The Australian Taxation Office (ATO) considers that RVs do not meet the definition of commercial residential premises contained in the GST Act and are not commercial residential premises for the purposes of the GST Act. As set out above, they are residential premises and the supply under a lease is input taxed to the extent that the premises are to be used predominantly for residential accommodation in accordance with subsection 40-35(1) and paragraph 40-35 2(a) of the GST Act.

In your situation, your ILUs will provide residential accommodation for the residents who lease them. Therefore, the leasing of your ILUs will be an input taxed supply.

Supply of completed Retirement Village

As your intention is to sell the RV on completion of construction, we will now consider the supply of the completed RV which comprises residential premises.

Subsection 40-65(1) of the GST Act provides that a sale of real property is input taxed, but only to the extent that the property is residential premises to be used predominantly for residential accommodation (regardless of the term of occupation).

However, subsection 40-65(2) of the GST Act provides that the sale is not input taxed to the extent that the residential premises are:

    (a) commercial residential premises; or

    (b) new residential premises other than those used for residential accommodation (regardless of the term of occupation) before 2 December 1998.

As set out above, the RV premises are not commercial residential premises. Therefore we will look at whether they are new residential premises.

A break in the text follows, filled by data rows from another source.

PdNi2Zr2 (space group Immm), spin-orbit: if heavy
functional: r²SCAN with the coupling to phonons
electronic heat capacity coefficient calculated with r2SCAN, after any correction for spin-orbit interaction: 17.50 mJ/(mol K²)

RuZr3O (space group Pnma)
functional: r²SCAN with the coupling to phonons
electronic heat capacity coefficient calculated with r2SCAN, after any correction for spin-orbit interaction: 10.77 mJ/(mol K²)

Calculated properties

Within GGA-PBE, trigonal Ga2Al2Sb3P (P3m1) (under biaxial strain of +3% in the (0001) plane) (remark: doubtful: it includes the strain energy of another functional's geometry) is found to have a ΔE vs. the undeformed cell of 2.817 meV atom⁻¹.
Within GFN1-xTB (tight binding), orthorhombic HfTi3O8 (Immm) (under biaxial strain of +2.25% in the (001) plane) (remark: doubtful) is found to have an electron effective mass of 1.43 m0.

Subsection 40-75(1) of the GST Act provides that residential premises are new residential premises if they:

      (a) have not previously been sold as residential premises (other than commercial residential premises) and have not previously been the subject of a long-term lease; or

      (b) have been created through substantial renovations of a building; or

      (c) have been built, or contain a building that has been built, to replace demolished premises on the same land.

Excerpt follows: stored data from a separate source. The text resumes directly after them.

Calculated properties

- Mg2CrV3S8 (R-3m, no. 166): r²SCAN formation energy -1.3 eV/atom
- YRh2PdB (P4/mmm, no. 123): r²SCAN formation energy -0.8 eV/atom
- K2ZrTeO6 (Fm-3m, no. 225): r²SCAN formation energy -2.3 eV/atom
- Ti3Pd4Sb4 (Pm): r²SCAN formation energy -0.6 eV/atom
- Ag2CoGaF7 weberite: r2SCAN+U formation energy -2.2 eV/atom
- CaSc4Ni5 (P4/mmm, no. 123): r²SCAN formation energy -0.4 eV/atom
- K2Y2US6 (C2/m, no. 12): r2SCAN+rVV10 formation energy -2.1 eV/atom
- LiHgCl3 (Cmc21, no. 36): r2SCAN+rVV10 formation energy -1.3 eV/atom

However, subsection 40-75(2) of the GST Act provides that the premises are not new residential premises if, for the period of at least 5 years since:

      (a) if paragraph (1)(a) applies (and neither paragraph (1)(b) nor paragraph (1)(c) applies)-the premises first became residential premises; or

      (b) if paragraph (1)(b) applies-the premises were last substantially renovated; or

      (c) if paragraph (1)(c) applies-the premises were last built;

    the premises have only been used for making supplies that are input taxed because of paragraph 40-35(1)(a).

In your situation, the residential premises will not have been previously sold as residential premises, and therefore will be new residential premises under paragraph 40-75(1)(a).

The five year rule in subsection 40-75(2) of the GST Act provides an exception to the definition of new residential premises in subsection 40-75(1). If for a period of at least five years since the premises became new residential premises, the premises have only been used for making supplies that are input taxed under subsection 40-75(2) of the GST Act, the premises will not be new residential premises.

In your situation, subsection 40-75(2) of the GST Act will not be satisfied as the residential premises have been used for a dual purpose, that is the premises have been applied for purposes of sale and lease at the same time. Accordingly the future supply of the RV will be a taxable supply of new residential premises where all the requirements of section 9-5 of the GST Act will be met.

In your case:

    · you will be supplying the RV for consideration

    · the supply is made in the course or furtherance of your enterprise

    · the supply is connected with Australia as the RV is located in Australia, and

    · you are registered for GST.

Therefore, your future supply of the RV will be a taxable supply as all the requirements of section 9-5 of the GST Act will be met.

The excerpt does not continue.